Many institutions organize faculty development programs around faculty development centers, with varied names, for equipping faculty for teaching excellence. Thus, institutional strategies and infrastructure for faculty professional development in the areas of teaching and learning and the use of new innovative technologies are gaining importance. The Faculty Development Center Matrix created by the American Council on Education (2017) is based strategically on four dimensions (Haras, Taylor, Sorcinelli, & Hoene, 2017). These dimensions organize center accomplishments and institutional commitments to the faculty professional development efforts as: organizational structure, center location, resource allocation and infrastructure, and programs and services. In another approach, Cilliers and Tekian (2016) referred to three key considerations and actions for an effective faculty development program in an institutional context: interventions, participants and implementations. In order to realize a successful transformation, the necessity of commitment by administration to provide the resources, infrastructure and personnel to work in conjunction with instructors is emphasized (Yalçın Tepe & Adıgüzel, 2017; Lancaster, Stein, MacLean, Van Amburgh, & Persky, 2014).

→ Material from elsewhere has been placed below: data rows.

Calculated properties

RbLaSe2 (space group R-3m, rhombohedral) / WC / volume 33 Å³ per atom [measured: volume = 33.60 Å³/atom (153 K, diffraction)]
stannite-type Cu2CoSnS4 / DFT (PBEsol) (remark: not the ground state) / volume 19 Å³ per atom [measured: volume = 19.63 Å³/atom (diffraction)]
LaZnAs (space group P3m1, trigonal) / SevenNet-0 (machine-learned potential) / volume 23 Å³ per atom
TaIr (space group I41/amd, tetragonal) / PET-OMAD-S (machine-learned potential) / volume 16 Å³ per atom [measured: TaIr (Pmma): volume = 15.47 Å³/atom (diffraction)]
Sc2GaN3 (space group P-3m1, trigonal) / DFT (r2SCAN) / volume 11 Å³ per atom
ordered InAs0.8Sb0.2 (space group I-4m2, tetragonal) / GFN1-xTB (tight binding) / volume 29 Å³ per atom
γ-H2CdO2 / BEEF-vdW / volume 11 Å³ per atom [measured: volume = 9.85 Å³/atom (diffraction)]
AgIn2AsSe2 (space group I-4m2, tetragonal) / hybrid DFT (HSE06) / volume 28 Å³ per atom
HgMgZnS2Se (space group Pm) / vdW-DF3-opt1 / volume 23 Å³ per atom
SrCaMgP2 (space group Cmc21, orthorhombic) / PET-OMat-S+D3(BJ) (machine-learned potential) / volume 24 Å³ per atom
HfZr2TiN4 (space group Cmmm) / HISS / volume 11 Å³ per atom
InBSb2 (space group P-4m2, tetragonal) / DFT (r2SCAN) / volume 26 Å³ per atom
ScZrTaO6 (space group P42nm, tetragonal), -1.2% (001) biaxial strain / hybrid DFT (HSE06) / volume 12 Å³ per atom
Cu2Ag (space group P4/nmm, tetragonal) / AM05 / volume 14 Å³ per atom
CuAuSb4 (space group Fdd2, orthorhombic) / DFT (r2SCAN) / volume 25 Å³ per atom
BTe (space group P-3m1, trigonal) / r2SCAN+rVV10 / volume 21 Å³ per atom
Ir2PdZn3 (space group Cmmm, orthorhombic) / SevenNet-0 (machine-learned potential) / volume 14 Å³ per atom
AlGaSbBi (space group I212121) / DFT (PBEsol) / volume 30 Å³ per atom
Pb2Sn2Se3Te (space group Pmmm) / DFT (LDA) / volume 28 Å³ per atom
Mg2Si (space group Fm-3m) / WC / volume 21 Å³ per atom [measured: volume = 21.34 Å³/atom (diffraction)]
SrGa2B2N (space group I4/mmm, tetragonal) / hybrid DFT (HSE06) / volume 14 Å³ per atom
L12 NbIr3 / SCAN / volume 14 Å³ per atom [measured: volume = 14.75 Å³/atom (diffraction)]
LaNiSb2 (space group P4/nmm, tetragonal), +0.5% (110) biaxial strain / SevenNet-0 (machine-learned potential) / volume 25 Å³ per atom
Ca2SnO4 (space group Pbam, orthorhombic), under 3 GPa pressure / rigid-ion Morse (force field) / volume 13 Å³ per atom [measured: Ca2SnO4 (Pbam) at ambient pressure: volume = 13.02 Å³/atom (diffraction)]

Recently in Turkey, there has been a rapid increase in the number of higher education institutions. According to the Higher Education Council (HEC) statistics (YÖK, 2018), in the 2017-2018 academic year there are 129 state (public) universities, 72 foundation (private) universities and 5 foundation vocational schools that add up to a total of 206 higher education institutions. There are 77,594 faculty members included in an overall total teaching staff of 160,756. In conjunction with the increasing number of universities, the student enrollments were also raised. The current number of students studying in the Turkish higher education system is 7,764,729. An additional 122,000 international students from different countries are also studying in Turkey. Nearly 56,000 of the total number of students are enrolled in online education programs.

Key Terms in this Chapter

Faculty: Higher education faculty members who has teaching and research responsibilities.

Faculty Development: Professional development of the faculty members and administrators who deal directly with students specifically in higher education.

Digital Teaching and Learning: Digital learning is any type of learning that is accompanied by technology or by instructional practice that makes effective use of technology giving students the opportunity to control the time, place, method and speed of their learning.

Institutional Infrastructure: Institutional infrastructure is the basic physical and organizational structures and facilities needed for the operation of an institution, consisting of core components organizational structure, built infrastructure, digital artifacts, and people.

Institutional Strategy: Institutional strategy describe the patterns of organizational action that are directed toward managing the institutional structures within which companies compete for resources, either through the reproduction or transformation of those structures.

Faculty Development Center: Higher educational unit established to support teaching and implementation of academic innovations using technology, essentially providing support, resources, and services enabling faculty to reach excellence, integration, and satisfaction in teaching and learning, scholarship, and service during their career lifespan.